What this changes in practice

For Sales / SDR teams: Lead scoring based on email opens no longer holds up. Conditional sequences like “if opened, then…” must be rethought. You can no longer justify a sales call by saying “they opened my email 4 times.” However, other signals exist to guide prospecting: clicks (with consent), replies, LinkedIn interactions, website visits.

For Marketing teams: The open rate as the main KPI for your newsletters and campaigns is obsolete. The CNIL requires specific consent for pixel tracking, on top of the consent to receive the email. Your sign-up forms must be updated, and for your existing databases, the CNIL takes a progressive approach: you have 3 months (until July 14, 2026) to clearly inform your contacts about pixel usage and allow them to easily opt out.

For tools (HubSpot, Salesforce, Brevo etc.): these platforms will need to adapt their features.
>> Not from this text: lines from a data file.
Computed values

## Mn3La4O12 (Cmce)
HSE06 results
computed minimum direct band gap: 1.63 eV

## AcCsSiO4 (Pnma)
HSE06 results
computed minimum direct band gap: 6.33 eV

## Al3SbTe3 (Pmn21)
r²SCAN+rVV10 results
computed minimum direct band gap: 1.67 eV

## monoclinic germanium monoarsenide
HSEsol results
computed minimum direct band gap: 0.96 eV
computed band gap with SOC: 0.95 eV
D_calc: 5.28 g cm⁻³
E_hull (compound itself excluded from the hull): -12 meV per atom
observed: band gap = 0.8 eV (monoclinic layered, single crystal, 77 K, scanning tunnelling spectroscopy), density = 5.37 g/cm³ (SiAs type, directly measured density)

## TiPbO4 (P2/c)
HSE06 results
computed minimum direct band gap: 3.34 eV

## NbCuLi2S4 (P-42m)
HSE06 results
computed minimum direct band gap: 3.37 eV

## Ga2Nd2SrO7 (P42/mnm)
r2SCAN results
remark: 4f levels left out
computed minimum direct band gap: 4.50 eV

## Ga2O3 (R-3m)
HSE06 results
computed minimum direct band gap: 2.84 eV
observed: Ga2O3 (β, C2/m): smallest direct gap = 4.9 eV (ARPES)

## copper indium ditelluride (P41212)
HSE06 results
computed minimum direct band gap: 1.04 eV
observed: CuInTe2 (I-42d): band gap = 1.06 eV

## sulvanite copper niobium sulfide
HSE06 results
computed minimum direct band gap: 3.12 eV

## Tb3InSe6 (Pnnm)
HSE06 results
remark: 4f levels left out
computed minimum direct band gap: 1.37 eV
computed band gap with SOC: 1.31 eV

## double perovskite tricalcium tungstate
HSE06 results
computed minimum direct band gap: 4.90 eV
computed band gap with SOC: 4.64 eV
observed: band gap = 3.6 eV (powder, diffuse reflectance)

## Ba3ZnSi2 (P21/c)
HSE06 results
computed minimum direct band gap: 0.91 eV
computed band gap with SOC: 0.80 eV
D_calc: 3.89 g cm⁻³
E_hull (compound itself excluded from the hull): 44 meV per atom

## LiGeB6 (Cmce)
r²SCAN+rVV10 results
computed minimum direct band gap: 2.60 eV

## ZrCaAgLiF8 (C2)
HSE06 results
computed minimum direct band gap: 5.69 eV
D_calc: 4.23 g cm⁻³

## LaCaAsTe (P4/mmm)
r²SCAN+rVV10 results
computed minimum direct band gap: 0.35 eV

## AlGaS3 (P31c)
HSE06 results
computed minimum direct band gap: 3.26 eV

## ZnCs2Te2 (Pccm)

We can expect conditional tracking options (pixel activated only for contacts who have consented), dashboards redesigned around click-through rates rather than open rates, and consent mechanisms integrated into forms. The CNIL also specifies that email service providers act as processors under GDPR. But if the provider uses pixel data for its own purposes (improving its solution, deliverability benchmarking), it may become a joint controller with the sender. HubSpot, Brevo, Mailchimp, and others will need to clarify their GDPR role with each client.
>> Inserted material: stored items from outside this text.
Calculated properties

Formula, Symmetry, System, Method, Result
Mg2CoCuN2, Pmmm, -, PBEsol+DMFT, maximum long-time d-shell magnetic moment in the paramagnetic phase 1.638 μ_B; largest unscreened (instantaneous) d-shell local moment 1.917 μ_B
CaMg5As4, P-3m1, -1% biaxial strain in the (0001) plane, mBJ, reciprocal of the direction-averaged inverse hole effective mass 0.320 m0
Simulation summary

cubic MnK2I6 (Fm-3m) by PBEsol+DMFT => largest paramagnetic-state d-shell local moment at long times 3.769 Bohr magnetons, highest instantaneous on-site magnetic moment of the d electrons 3.934 Bohr magnetons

VCu<sub>2</sub>CsS<sub>4</sub> (Ama2, No. 40) / r2SCAN+rVV10 / ΔE for S(s) release: 1.12 eV per atom / weight loss as sulfur in the first decomposition step: 9.7 %
HfTl<sub>2</sub>S<sub>3</sub> (P2<sub>1</sub>/m, No. 11) / r2SCAN+rVV10 / ΔE for S(s) release: 1.57 eV per atom / weight loss as sulfur in the first decomposition step: 4.7 %
VLiK<sub>2</sub>S<sub>4</sub> (Fddd, No. 70) / r2SCAN+rVV10 / ΔE for S(s) release: 0.44 eV per atom / weight loss as sulfur in the first decomposition step: 4.9 %
In<sub>5</sub>TlS<sub>8</sub> (C2/m, No. 12) / r2SCAN meta-GGA (remark: the crystal is unstable) / ΔE for S(s) release: 0.82 eV per atom
Sc<sub>5</sub>CsS<sub>8</sub> (C2/m, No. 12) / r2SCAN meta-GGA / ΔE for S(s) release: 2.31 eV per atom / weight loss as sulfur in the first decomposition step: 3.7 %
CsK2VS4 (P-4) / r2SCAN+rVV10 (remark: the crystal is unstable) / ΔE for S(s) release: 1.23 eV per atom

DFT results

KAu2P (space group No. 122) by PET-OMat-S (machine-learned potential) → energy of formation -0.4 eV per atom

Ag incorporated on the Ir sublattice (Ag_Ir) (site 1 of 3) in Ir5Ta3 (Cmmm) (1 of 20 replaced) was studied in HSE06, where its substitution energy equals 2.3 eV.
An atomically thin sheet of MoWSSe3 (Pm) (2-layer stack) was studied in r2SCAN+D3(BJ) (remark: doubtful), where its electron affinity equals 4.4 eV.
Within PBE0-1/3, Ga2Cr2Se3S3 (Cm) is found to have a theoretical band gap of 2.7 eV.
Ba incorporated on the K sublattice (Ba_K) (8-fold site) in ZnK3F6 (I4/m) (1 of 9 replaced) was studied in r2SCAN, where its substitution energy equals -6.1 eV.
In substituting for Al in MoCuAl2 (P4/mmm) (12.5% In) was studied in HSE06, where its density of states within about 0.4 eV of the Fermi level equals 0.252 states/eV per atom, its spin polarisation near the Fermi level equals 24.63 %, its net spin moment of the cell equals 2.776 μB and its largest spin moment on one atom equals 0.624 μB.
Cd6Mg4SeS3Te6 (C2) was studied in r2SCAN, where its hole mass (harmonic mean over directions) equals 0.401 m_e and its energy of mixing from Mg2Cd3Se2Te3 and Mg2Cd3S2Te3 in the I-4m2 structure equals 0.510 meV/atom.
Within HSE06, the (110) surface of V3Cr (P4/mmm) (4.1 Å film) (remark: doubtful: it includes the strain energy of another functional's geometry) is found to have a surface energy of 3.0 J/m².
A neutral Pd vacancy defect (v_Pd) (site 1 of 3) in Pd5Zr3 (P4/mmm) (32-atom host supercell) was studied in MS1, where its density of states within about 0.4 eV of the Fermi level equals 0.561 states/eV per atom.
Calculated properties

r2SCAN run on MnLa2LiSe5 (Cmc21) finished: abs(C_Q) for Mn = 18.9 MHz, highest Mn NQR frequency = 5.56 MHz
r2SCAN+rVV10 run on C11H14N4 (P-1) finished: electron DOS mass m_de = 10 m_e, N_c at 300 K = 8.4e+20 per cm³, gap to the next-higher conduction band = 0.10 eV, valence-band hole effective mass = 7.9 m_e, m_dh* = 8.5 m_e, effective DOS N_v (T = 300 K) = 6.2e+20 per cm³
r2SCAN+rVV10 run on In2ZnS4 (P2/m) finished: electron effective mass along a direction 2° from [001] = 0.23 m_e, conduction-band effective mass normal to that direction = 0.20 m_e
r2SCAN run on AgPdY4 (F-43m) finished: bare conduction-electron plasma energy E_p = 1.24 eV, first (lowest) plasmon energy = 11.76 eV, quasi-static Q_LSPR (−ε_1/ε_2) at 633 nm = 0.02, solar-weighted absorptance of an optically thick sample = 43 %, visible light transmittance of a 10 nm film = 22 %, ⟨ε_2^inter⟩ (800–2500 nm) = 34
First-principles data

Formula; Case; Functional; Bader partial charge of bismuth [e]; Shortest bismuth–nitrogen distance [Å]
one Bi atom on free-standing graphene with a divacancy whose 4 rim atoms are replaced by N and O in turn; where it lands; r2SCAN+rVV10; 0.66; 2.29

The position of Alliance Digitale

Alliance Digitale (formerly IAB France) sharply criticized this recommendation, arguing it could reduce campaign performance by up to 70%. Their argument: the tracking pixel is a measurement tool, not a targeting tool, and equating it with a cookie is disproportionate. They also point to a practical problem: how do you collect consent for a tracking pixel in a prospecting email sent to a new contact? The contact has no existing relationship with you, so there is no form, no checkbox. It is a vicious circle. The CNIL responds that consent must be collected at the time the email address is gathered, or failing that, via a pixel-free email containing a consent link. In B2B, this seriously complicates database purchasing and cold emailing practices. And the CNIL drives the point home: when the address is collected by a third party without passing along proof of consent for pixels, that consent must be obtained after the fact.

The alternatives

Click-through rate becomes the reference metric. A click is a clear, measurable signal of intent, and less intrusive than an invisible pixel. But be careful: click tracking via redirect links is also considered a tracker by the CNIL. Replies remain the most reliable signal in prospecting. A prospect who replies, even to say “not now,” is worth more than a prospect who opens 10 times without reacting. Multi-channel lead scoring takes over: LinkedIn interactions, website visits (with cookie consent), content downloads, webinar attendance. Email alone is no longer enough to score a lead. CMPs (Consent Management Platforms) enter the picture. The CNIL explicitly mentions the possibility of using a CMP to collect consent for pixels in emails, including in a way that is decoupled from the email address collection. For consent tech players, this is a new market. For businesses, it is a tool to integrate into the user journey. The “intent data” approach is gaining ground: instead of tracking whether an email was opened, you identify buying signals upstream (searches, competitor visits, hiring activity, fundraising) to prioritize accounts to contact.

Key dates to remember

March 12, 2026: adoption of the recommendation by the CNIL
April 14, 2026: official publication
July 14, 2026: end of the compliance deadline for existing databases
After July 2026: audits and potential sanctions (up to 4% of global annual revenue or 20 million euros)

Key takeaways

The open rate as a pillar of commercial prospecting is over. The CNIL has made it legally risky. Sales teams must rethink their sequences and their metrics. Marketing teams must update their forms and prepare a re-consent campaign. Tools must adapt to make the open pixel conditional on consent.

Deadline: July 14, 2026. Three months remain.